Properties in some stage of foreclosure (loan default, scheduled for action or lender-owned), accounted for 24 percent of all U.S. home sales in the second quarter of 2010, according to the RealtyTrac online foreclosure information service. And that percentage might well have been higher had the homebuyer tax credit not goosed the sales volume.
The national figure understates the proportion of distressed home sales in some locales. In Nevada, nearly 56 percent of homes sold in the second quarter were in some stage of foreclosure. In Arizona, the figure was 47 percent. California? 43 percent. And other, perhaps less obvious, states where foreclosure sales accounted for at least one-quarter of total sales were: Rhode Island (37 percent), Massachusetts (35 percent), Florida (34 percent), Michigan (33 percent), Georgia (27 percent), Idaho (27 percent), and Oregon (25 percent).

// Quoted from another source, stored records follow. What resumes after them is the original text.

{"compound": "Bi3S4", "space_group": "C2/m", "system": "(001) surface, ending in half a plane of S over half a plane of Bi, half a plane of S and Bi", "method": "r2SCAN+rVV10", "average surface stress (fxx + fyy)/2 (positive in tension) [N/m]": 0.5}
{"compound": "Al2Ca3P4(110) slab", "space_group": "C2/c, No. 15", "system": "Ca termination above P", "method": "r2SCAN meta-GGA", "average surface stress (fxx + fyy)/2 (positive in tension) [N/m]": 0.4}
{"compound": "Mg23Th6(110) slab", "space_group": "Fm-3m, No. 225", "system": "half a plane of Mg termination above 2 Mg", "method": "r2SCAN meta-GGA", "average surface stress (fxx + fyy)/2 (positive in tension) [N/m]": 0.7}
{"compound": "Ag2VO8P2(010) slab", "space_group": "P21/c, No. 14", "system": "O termination above Ag", "method": "r2SCAN+U", "average surface stress (fxx + fyy)/2 (positive in tension) [N/m]": 0.9}
{"compound": "SnAu2BaS4(010) slab", "space_group": "C2221, No. 20", "system": "Ba termination above 2 S", "method": "r2SCAN+rVV10", "average surface stress (fxx + fyy)/2 (positive in tension) [N/m]": 0.3}
{"compound": "T2-Mo5SiB2(101) slab", "system": "half a plane of Si termination above Mo", "method": "r2SCAN meta-GGA", "average surface stress (fxx + fyy)/2 (positive in tension) [N/m]": 2.6}
{"compound": "Zn2Ho(001) slab", "space_group": "Imma, No. 74", "system": "2 Zn termination above Ho", "method": "r2SCAN meta-GGA", "average surface stress (fxx + fyy)/2 (positive in tension) [N/m]": 0.2}
{"compound": "Ba2GeAs2(11-1) slab", "space_group": "P21/c, No. 14", "system": "As termination above Ba", "method": "r2SCAN+rVV10", "average surface stress (fxx + fyy)/2 (positive in tension) [N/m]": 0.4}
At the r²SCAN level, BIn$_{2}$Pd$_{6}$ [P4/mmm] shows an ε″ (interband, 3 eV) of 8.3 and an ε″ (interband, 5 eV) of 6.5.

According to r²SCAN, Ag$_{2}$AlCa$_{2}$ [C2/m] has an ε″ (interband, 0.5 eV) of 94, an ε″ (interband, 0.75 eV) of 53, an ε″ (interband, 1 eV) of 33, an ε″ (interband, 1.25 eV) of 25, an ε″ (interband, 1.5 eV) of 19 and an ε″ (interband, 2 eV) of 11.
Calculated properties

Within r²SCAN+D3(BJ)-ATM, the (010) surface of TaVWSi6 (Fmm2) (4.0 Å film) is found to have a work function Φ of 4.42 eV. Within optB88-vdW, tetragonal MgTi2Pt2 (100) (P4/mbm) (11.3 Å slab) is found to have a work function Φ of 4.23 eV. Within HSE12s, a thin (100)-oriented layer of AgIn (≈13-Å-thick layer with the outermost In substituted by Al, indices in the ordered crystal's lattice basis) is found to have a work function Φ of 4.30 eV. A thin (110)-oriented layer of Ta3Cr (about 9 Å thick, with tungsten in place of the outermost chromium) was studied in optPBE-vdW, where its work function Φ equals 4.91 eV. tetragonal La5Au (110) (P4/mmm) (5.3 Å slab) was studied in PBEsol, where its work function Φ equals 2.97 eV. Within BEEF-vdW, a thin (001)-oriented layer of Y5InTe4 (≈9-Å-thick layer with the outermost In substituted by Tl, indices in the ordered crystal's lattice basis) is found to have a work function Φ of 3.41 eV. Within LDA, orthorhombic YZr5In6 (001) (Immm) (20.0 Å slab) is found to have a work function Φ of 4.17 eV. Within PBEsol, hexagonal Au5Cu (10-10) (P-62m) (17.0 Å slab) is found to have a work function Φ of 5.08 eV. Within r2SCAN, tetragonal Mg4LaIr2 (100) (P42/mnm) (8.4 Å slab) is found to have a work function Φ of 3.67 eV. A neutral Te vacancy defect (Vac_Te) (next to 3 Hf) in a sheet of Hf2NbTe6 (27-site supercell) was studied in optB88-vdW, where its work function Φ equals 4.86 eV. Within HSE06, L10 TaIr (110) (8.1 Å slab) is found to have a work function Φ of 4.73 eV. orthorhombic Ta4Pd (010) (Fmmm) (9.0 Å slab) was studied in r2SCAN, where its work function Φ equals 4.67 eV. Within HISS, tetragonal ZrAg5 (110) (P4/mmm) (6.2 Å slab) is found to have a work function Φ of 4.01 eV. Within PBEsol, the (100) surface of Cs2IrFCl5 (I4mm) (7.1 Å film) is found to have a work function Φ of 5.80 eV. tetragonal TiTa2NbC4 (110) (P4mm) (6.6 Å slab) was studied in PBEsol (remark: doubtful), where its work function Φ equals 3.49 eV. The (100) surface of Y2ScGe2 (P4/mbm) (7.3 Å film) was studied in r2SCAN, where its work function Φ equals 3.08 eV.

Simulation summary

BaCoTeO5 [C2/c] by r2SCAN+U => magnetic moment per atom 0.0 μB per atom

Simulation summary

* K2CaMnV2O8 [P-3m1, no. 164]: HSE06 formation energy -2.5 eV per atom
* Ba2ScBiO6 [Fm-3m, no. 225]: PBEsol formation energy -2.6 eV per atom
* Ti4NiCu3 [Pmm2, no. 25]: PBEsol formation energy -0.2 eV per atom
* Mn4Fe2GaSn [Pmmm, no. 47]: PBEsol formation energy 0.1 eV per atom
Computed values

At the detailed balance with unit sticking on r2SCAN+rVV10//rev-vdW-DF2 level, atomic Cl adsorbed on Mo(321) (remark: the same calculation in rev-vdW-DF2 missed its lab check on binding energies) shows a log10 of the rate constant for desorption in s⁻¹ at 200 °C of -37.4, a log10 of the rate constant for desorption in s⁻¹ at 300 °C of -28.4 and a log10 of the rate constant for desorption in s⁻¹ at 400 °C of -22.1.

1. non-crystalline TiSi2O6, reaction Ti-O + H2O → Ti-OH + H-O of one molecule with one Ti-O bond, product of attack on Ti with 4 O ligands, at one bond of length 1.75 Å selected for a low TS, leaving O attached to 2 Ti at 99° relative to the bond: r2SCAN+rVV10 (remark: a learned potential made the glass; other bonds change too; the attacked bond doesn't fully break) leaving-group distance d(Ti–O_lg) at the attacked Ti 2.01 Å, interatomic distance from the attacked Ti center to the O of the reacting molecule 1.90 Å, r(O_mol···H_transferred) 2.95 Å, O(leaving)–H(transferred) distance 0.97 Å
2. non-crystalline TiO2, reaction Ti-O + H2O → Ti-OH + H-O of one molecule with one Ti-O bond, final state of the reaction at one typical site: 2.02 Å bond, attacked Ti with 6 O neighbors, leaving O with 3 Ti neighbors, angles to the bond 101° and 138°: r2SCAN+rVV10 (remark: a learned potential made the glass; other bonds change too; the attacked bond doesn't fully break) leaving-group distance d(Ti–O_lg) at the attacked Ti 2.27 Å, interatomic distance from the attacked Ti center to the O of the reacting molecule 2.17 Å, r(O_mol···H_transferred) 3.30 Å, O(leaving)–H(transferred) distance 0.99 Å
First-principles data

[PET-OMat-S (machine-learned potential)] monoclinic AgCNS: V/N = 20.4 Å³ per atom [observed: volume 17.71 Å³/atom (diffraction)]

DFT (PBEsol) predicts that zinc blende cadmium selenide ([110] axis strained uniaxially by +3%) has a ΔE vs. the undeformed cell of 3.360 meV atom⁻¹ and a longitudinal stress in uniaxial tension (+) or compression (−) of 1.281 GPa.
| crystal | symmetry | system | measured | theory | remark | result |
|---|---|---|---|---|---|---|
| ScNi2Ga2 | I4/mmm | - | - | PBEsol | - | volume 14.6 Å³ per atom |
| VCrW | I4mm | - | - | SevenNet-l3i5 (machine-learned potential) | - | volume 13.6 Å³ per atom |
| ScAl5N6 | P-4m2 | +0.8% biaxial strain in the (110) plane | - | PET-MAD-S 1.6 (machine-learned potential) | - | mean lattice thermal conductivity at 300 K 109.2 W/(m K); lattice thermal conductivity across the c axis at 300 K 133.7 W/(m K); lattice thermal conductivity along the c axis at 300 K 60.22 W/(m K); mean lattice thermal conductivity at 300 K with a single isotope of each element 109.3 W/(m K) |
| ZnZr3 | P6_3/mmc | - | - | SG4 | - | formation energy -0.10 eV per atom |
| BiGa3Te6 | R3m | fixed BiSb3Te6 cell | - | r2SCAN+rVV10 | - | density of states within about 0.2 eV of the Fermi level 0.270 states/eV per atom |
| Zr4AuCu | Cmmm | - | - | MACE-MPA-0 (machine-learned potential) | - | volume 20.4 Å³ per atom |
| BiTeS2 | C2 | - | - | HSE06+D3(BJ) | - | volume 28.3 Å³ per atom |
| CaCu2Au3 | P6/mmm | - | - | GAM | - | volume 20.3 Å³ per atom |
| ZrRhPt | P6_3/mmc | - | - | OFR2 | - | formation energy -0.89 eV per atom |
| chalcopyrite silver aluminium sulfide | I-42d | - | band gap 3.13 eV (single crystal, room-temperature gap) | HSE06 | - | computed smallest direct gap 3.178 eV |
| RbGeSbBr6 | P312 | - | - | optB88-vdW | doubtful: it relaxed to a cell whose proportions differ from the given one's by over 8% | electron effective mass 0.61 electron masses |
| Al4CN2O | I-42m | - | - | r2SCAN | - | lattice constant a 4.387 Å; lattice constant c 8.954 Å; density 3.159 g/cm³; mean distance to the nearest neighbour 1.906 Å |
| Ta2Si3C4Ge | R3m | under 6 GPa | - | r2SCAN | without LO-TO splitting | highest zone-center phonon 825 cm⁻¹ |
| In2PbBr2I2 | C2/m | - | - | r2SCAN | - | volume 39.1 Å³ per atom |
| BaSr2ZnSi2O8 | P-3m1 | (11-20) biaxial strain, ε = -1.5% | - | PBEsol | - | lowest optical phonon at the zone centre (negative if imaginary) -45.13 cm⁻¹; mean electronic relative permittivity 3.572; long-wavelength refractive index (mean over directions) 1.890 |
| HfSiO4 | I41/amd | - | volume 10.73 Å³/atom (diffraction) | WC | - | volume 10.7 Å³ per atom |
| RuAl7 | P2/m | - | - | HSE06 | without LO-TO splitting | highest zone-center phonon 401 cm⁻¹ |
| CaGa2S3Se | P1 | - | - | r2SCAN | without LO-TO splitting | highest zone-center phonon 376 cm⁻¹ |
| AlInO2 | I4mm | -2% uniaxial deformation along [110] | - | r2SCAN | - | energy relative to the unstrained cell 5.412 meV/atom; uniaxial stress, positive in tension -5.833 GPa |
| GaIn3BAs5 | Cm | - | - | HSE06 | - | volume 23.8 Å³ per atom |
| SiGeO4 | P1 | - | - | r2SCAN | - | static dielectric constant 5.2 |
| Sn2As2Te5 | Cm | - | - | PBEsol | doubtful | density of states within about 0.2 eV of the Fermi level 0.206 states/eV per atom |
| CsMg4PAs2 | P4/mmm | under 1.5 GPa | - | r2SCAN | - | lattice constant a 4.387 Å; lattice constant c 10.47 Å; density 3.388 g/cm³; mean distance to the nearest neighbour 2.753 Å; shortest distance from Cs to its first shell of neighbours 3.844 Å; longest distance from Cs to its first shell of neighbours 4.387 Å |
| NaLiNb2O4 | P-3m1 | 1/1 SL | - | PBEsol+DMFT | - | computed band gap 1.86 eV |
First-principles data

Task: estimate the HSE06+BSE result for CaMgO2 [#166].
Answer: index of refraction at 589 nm (excitons included) 1.909

Task: estimate the HSE06+BSE result for rock salt magnesium oxide (+1.5% [001]/[110] shear strain).
Answer: index of refraction at 589 nm (excitons included) 1.849
Experimentally, unstrained MgO (periclase, Fm-3m) has a refractive index of 1.735 (at 589 nm).

Task: estimate the HSE06+BSE result for Al2LuN3 [#44].
Answer: index of refraction at 589 nm (excitons included) 2.407

Q: What does HSE06+BSE give for TaSbO5 [#85]?
A: The index of refraction at 589 nm (excitons included) is 2.166.

Task: estimate the G0W0+BSE result for AgHS [#39] (+0.75% (100) biaxial strain).
Answer: index of refraction at 589 nm (excitons included) 2.428

Q: What does HSE06+BSE give for Al2InP3 [#156]?
A: The index of refraction at 589 nm (excitons included) is 3.302.

Task: estimate the HSE06+BSE result for wurtzite AlN [P63mc] (+1.5% shear strain between [1-100] and [11-20]).
Answer: index of refraction at 589 nm (excitons included) 2.211
Experimentally, unstrained AlN (P63mc) has a refractive index of 2.15 (infrared).

Task: estimate the HSE06+BSE result for CaRb2Br2I2 [#139].
Answer: index of refraction at 589 nm (excitons included) 1.946

Q: What does G0W0+BSE give for ScIn3O6 [#148] (at the lattice parameters of Y3ScO6)?
A: The index of refraction at 589 nm (excitons included) is 2.215.

Task: estimate the HSE06+BSE result for CsRbLa2O4 [P-6m2] (+3% biaxial strain in the (0001) plane).
Answer: index of refraction at 589 nm (excitons included) 2.064

Task: estimate the HSE06+BSE result for MgLiH3 [#161] (+0.75% [11-20]/[1-100] shear strain).
Answer: index of refraction at 589 nm (excitons included) 2.218

Q: What does HSE06+BSE give for silicon carbide [#156] (uniaxially strained by +1.5% along [11-20])?
A: The index of refraction at 589 nm (excitons included) is 2.715.
Experiment gives unstrained SiC (6H, P63mc) a refractive index of 2.53 (at 2431 nm, interference).

Task: estimate the G0W0+BSE result for InTlCs2Br4 [#10].
Answer: index of refraction at 589 nm (excitons included) 1.962

Task: estimate the HSE06+BSE result for Ca2CdSe2F2 [P-4m2].
Answer: index of refraction at 589 nm (excitons included) 2.503

Q: What does HSE06+BSE give for monocalcium aluminate [#11] (+1.6% (001) biaxial strain)?
A: The index of refraction at 589 nm (excitons included) is 1.847.
In experiments on unstrained CaAl2O4 (P21/c), the refractive index is 1.643 (at 589 nm).

Task: estimate the G0W0+BSE result for Li2H4O2BrI [#25] (+1% strain along [001], no Poisson relaxation).
Answer: index of refraction at 589 nm (excitons included) 1.809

HSE06 ΔSCF on r2SCAN geometries gives an O atom (neighbours Ga at 1.83 Å (which has 4 O), Ga at 1.92 Å (3 O), In at 2.18 Å (6 O); 3.03 Å from the defect) at an O vacancy holding one H (charge -1; as H on metal; the missing O was bonded to 2 Ga and 1 Zn; nearest metals Ga at 1.6 Å, Zn at 1.6 Å, Ga at 1.9 Å, Zn at 3.6 Å and Ga at 3.8 Å) in amorphous form of InGaZnO₄ (remark: not checked against measurements; a learned potential made the glass; metals trap two of the electrons, and in HSE06 such forms are almost never as stable as charge +1; includes a lasting rearrangement of the glass; without the cell's charged background, about 0.2 eV higher per unit of positive charge) an O 1s chemical shift in binding energy, referenced to the average of all O sites in the defect-free film of -0.15 eV.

rhombohedral As₂Te₃, uniaxially strained by -3% along [0001]; CHGNet 0.3.0+D3(BJ) (machine-learned potential) (remark: without LO-TO splitting); top optical phonon: 196 cm⁻¹ [experimental value: unstrained As2Te3 (R-3m): highest zone-centre phonon 198.3 cm⁻¹ (powder, 295 K, Raman scattering)]
NaSeTeY [I2₁2₁2₁], -0.8% equibiaxial strain in (001); DFT (PBEsol) (remark: doubtful: it relaxed to a cell whose proportions differ from the given one's by over 8%; without LO-TO splitting); top optical phonon: 233 cm⁻¹
open-framework Si (Si24) [Cmcm], -1.6% uniaxial strain along [010]; HSE06 hybrid DFT (remark: without LO-TO splitting); top optical phonon: 557 cm⁻¹ [experimental value: unstrained Si (diamond cubic, Fd-3m): highest zone-centre phonon 520 cm⁻¹ (single crystal, micro-Raman)]
rock-salt CaO [Fm-3m], -1% biaxial strain in the (110) plane; DFT (PBEsol) (remark: without LO-TO splitting); top optical phonon: 301 cm⁻¹ [experimental value: unstrained CaO (Fm-3m): highest zone-centre phonon 295 cm⁻¹ (infrared dielectric response)]
stannite Cu₂SiTe₄Zn [I-42m]; PET-OMat-S+D3(BJ) (machine-learned potential) (remark: without LO-TO splitting); top optical phonon: 357 cm⁻¹
AlGaIn₂P₄ [P3m1]; DFT (PBEsol) (remark: without LO-TO splitting); top optical phonon: 431 cm⁻¹
MgO₃Pd [P6₃22]; DFT (PBEsol) (remark: without LO-TO splitting); top optical phonon: 609 cm⁻¹
In₇P₆Sb [R3m], sheared by +1.5% between the [1-100] and [11-20] axes; PET-OMAD-S (machine-learned potential) (remark: without LO-TO splitting); top optical phonon: 324 cm⁻¹
SSe₂TeZr₂ [P3m1]; r²SCAN+rVV10 (remark: without LO-TO splitting); top optical phonon: 304 cm⁻¹
M'-LuO₄Ta [P2/c]; PET-OMAD-S (machine-learned potential) (remark: without LO-TO splitting); top optical phonon: 760 cm⁻¹
L12 TaRh3 [Pm-3m], -1.2% uniaxial strain along [001]; DFT-LDA (remark: without LO-TO splitting); top optical phonon: 236 cm⁻¹
Ag₂Br₂Cl₄InLi [P1]; DFT (PBEsol) (remark: without LO-TO splitting); top optical phonon: 255 cm⁻¹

First-principles data

When neutral V(N) (next to 3 Hf and 3 Zr) in TaZr₂HfN₄ (P3m1) (32-atom supercell) is calculated with r²SCAN, the mean outward shift of the defect site's first shell of neighbours is 0.022 Å and the largest shift of a host atom is 0.042 Å.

Formula & Space group & System & Theory & Remark & Theoretical highest occupied to lowest unoccupied eigenvalue gap [eV] \\
\hline
In2CTe & R3m & N substituting for C, 1 in 7 & DFT-PBE & - & 0.000 \\
InGaPAs & Pmm2 & Cd substituting for In, 1 in 8 & DFT-PBE & - & 0.000 \\
rock-salt ScN & Fm-3m, cubic & - & PW91 & doubtful: the k-points may have missed a band edge, or a crossing of bands & 0.032 \\
hexagonal Na3P & P6_3/mmc, hexagonal & Sn_P center, 1 out of 6 & DFT-PBE & - & 0.000 \\
Ga3Al3As5Sb & P3m1, trigonal & Zn_Al center (site 2 of 3), 1 out of 12 & DFT-PBE & - & 0.000 \\
In3Al3As2Sb4 & P3m1, trigonal & - & DFT (LDA) & - & 0.000 \\
YScGaN3 & P3m1, trigonal & Ge_N center (next to 3 Ga and 3 Sc), 1 out of 12 & mBJ & - & 0.132 \\
Ca3PbF8 & Pm-3m & neutral O interstitial, 24-atom cell & HSE06@PBE & - & 4.242 \\
InGaAs2 & P3m1 & neutral As interstitial, 36-atom cell & DFT (r2SCAN) & doubtful: the moment doesn't fit the electron count, so bands are partly filled on this k-mesh & 0.000 \\
chalcopyrite AgInSe2 & I-42d, tetragonal & Zn_Ag center, dopant: Zn, 12.5% & optB88-vdW & - & 0.000 \\
Ni3Pb2S2 & R-3m, rhombohedral & neutral V_Pb center (8-fold site), supercell size: 28 atoms & DFT-PBEsol & - & 0.000 \\
Ge3Si & P3m1, trigonal & As_Ge center (site 4 of 6), dopant: As, 16.7% & DFT-PBEsol & - & 0.000 \\
Ga6N5P & Cm, monoclinic & C_N center (site 2 of 5), dopant: C, 20% & r2SCAN+D4 & - & 0.000 \\
Ge6Si & C2/m, monoclinic & As_Ge center (site 3 of 6), 1 out of 36 & DFT-PBEsol & - & 0.000 \\
In3Ga2P4As & R3m, rhombohedral & Si_P center (site 4 of 4), dopant: Si, 25% & MS2 & - & 0.000 \\
GaAl5Sb6 & P3m1, trigonal & neutral V_Sb center (site 4 of 6), supercell size: 48 atoms & DFT-PBEsol & - & 0.000 \\
Hf3ZrSe8 & P2/m, monoclinic & neutral V_Hf center (site 3 of 3), supercell size: 24 atoms & PBE+D3(BJ) & doubtful: the moment doesn't fit the electron count, so bands are partly filled on this k-mesh & 0.000 \\
W2Mo2S7Se & P3m1, trigonal & P_S center (site 4 of 7), dopant: P, 4.76% & rev-vdW-DF2 & - & 0.000 \\
TiNiGe & Pnma, orthorhombic & neutral V_Ni center, supercell size: 24 atoms & DFT-PBEsol & - & 0.000 \\
Al4P3As & R3m, rhombohedral & neutral V_As center, supercell size: 32 atoms & PBE0 & - & 0.000 \\
laitakarite (Bi4Se3) & R-3m & neutral Se vacancy (6-fold site), under +0.8% of biaxial strain in the (0001) plane, 28-atom cell & PBE+D3(BJ) & - & 0.000 \\
InGa5As6 & Pm, monoclinic & - & DFT (LDA) & - & 0.021 \\
In5AlSb6 & Pmm2, orthorhombic & - & PBE+D3 & - & 0.041 \\
In2Ga2SSe3 & P3m1, trigonal & P_S center, 1 out of 4 & DFT (LDA) & doubtful: the moment doesn't fit the electron count, so bands are partly filled on this k-mesh & 0.000 \\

bare ruthenium(0001), reaction [CHO2]* + Ru(tmm)(CO)3 → [CHO2]Ru(tmm)(CO)2* + CO (Ru(tmm)(CO)3 = tricarbonyl(trimethylenemethane)ruthenium) at a full inhibitor layer of HCOOH (bound by HCOOH → CHO2* + ½ H2; 7.6 per nm²), 1.57 nm² of surface per supercell by rev-vdW-DF2//r2SCAN+rVV10 (remark: not checked against measurements; an unconfirmed saddle) → ΔE‡ relative to the separated reactants 1.87 eV, activation barrier from the adsorbed state 2.37 eV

Simulation summary

Q: What does HSE06 give for S substituting for O in Ca$_2$BiSbO$_6$ in R$\bar{3}$, No. 148 (2.38% S doping)?
A: The calculated largest gap near E$_F$ is 3.606 eV and the calculated energy gap between occupied and unoccupied states is 3.606 eV.

Q: What does r2SCAN give for Ga substituting for Sn (site 1 of 2) in Pd$_{12}$CuSn$_3$ in P4/mmm, No. 123 (1 in every 6 substituted)?
A: The density of states within about 0.4 eV of the Fermi energy is 0.695 states/eV per atom.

First-principles data

Within r2SCAN, Ba2Ni5Si4 (space group C2/m) (remark: metallic, and in good metals electrons carry most of the heat) is found to have an electronic thermal conductivity κe at room temperature estimated using the Wiedemann-Franz law of 11 W/m-K, a Pugh ratio (K/G) of 2.68, a longitudinal sound velocity of 4.42 km/s, a transverse wave speed cT of 2.21 km/s, a Debye-averaged speed of sound of 2.48 km/s, a ΘD of 280 K and a κL,min of 0.71 W/m-K.
Mg5RhCu4 (space group P4/mmm) was studied in r2SCAN, where its optical absorption per unit volume of a small spherical particle in water between 400 and 700 nm equals 18 μm²/μm³ and its optical absorption per unit volume of a small spherical particle in water between 700 and 1350 nm equals 2.7 μm²/μm³.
Computed values

formula & space group & theory & remark & result & experiment \\
\hline
BaReO3 & P63mc & DFT-PBEsol & - & mean atomic volume 15.3 Å3/atom & - \\
LiMgIn$_{2}$ & F$\bar{4}$3m, cubic & DFT (LDA) & doubtful: it includes the strain energy of another functional's geometry & ΔH$_{f}$ -0.13 eV atom⁻¹ & - \\
Pd$_{2}$Au$_{3}$ & P4/mmm, tetragonal & DFT (LDA) & doubtful & electronic density of states near the Fermi level (within about 0.2 eV) 0.464 states/eV per atom & - \\
titanium dioxide & P6$_{2}$22, hexagonal & DFT-PBE & doubtful & directional harmonic mean hole mass ⟨1/m$_{h}$*⟩⁻¹ 1.740 mₑ & TiO2 (anatase, I41/amd): hole mass = 0.8 m_e (298 K) \\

Simulation summary

| Crystal | Space group | Theory | Calculated minimum direct energy gap [eV] | Direction-averaged hole mass mh (harmonic mean) [m0] |
|---|---|---|---|---|
| tetragonal CuZnHgBTe4 | I-4 | hybrid DFT (HSE06) | 1.107 | 0.220 |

During the housing boom, foreclosures were rare. Anyone who wanted "out" of a house simply could sell it and pay off the mortgage. Not many people depended on residential real estate foreclosures to make a living.
But now, when the foreclosure machine slows down or speeds up, it's not just homeowners who haven't made their mortgage payments who are affected. Real estate brokers and sales agents, homebuyers, mortgage brokers, property managers, leasing agents, closing attorneys, foreclosure processing services, foreclosure clean-out-and-fix-up firms, home repair contractors, real estate appraisers, pest control companies, foreclosure analysts, foreclosure tracking services -- the list goes on, and all are tied to the business of foreclosure sales.
If foreclosure homes were removed from the housing markets, more "regular" homeowners might decide to sell their home in hopes of prices that weren't depressed by these so-called "distressed" sales. And those additional discretionary sales would make up some of the slack if foreclosures were gone.
But housing markets don’t turn on a dime. In fact, housing is notoriously cyclical over long cycles. That suggests that any slowdown in foreclosure sales postpones the pain and prevents the cycle from moving forward.
For the good of the order, let's hope a housing industry that's so dependent on foreclosures doesn't forget any other way of doing business.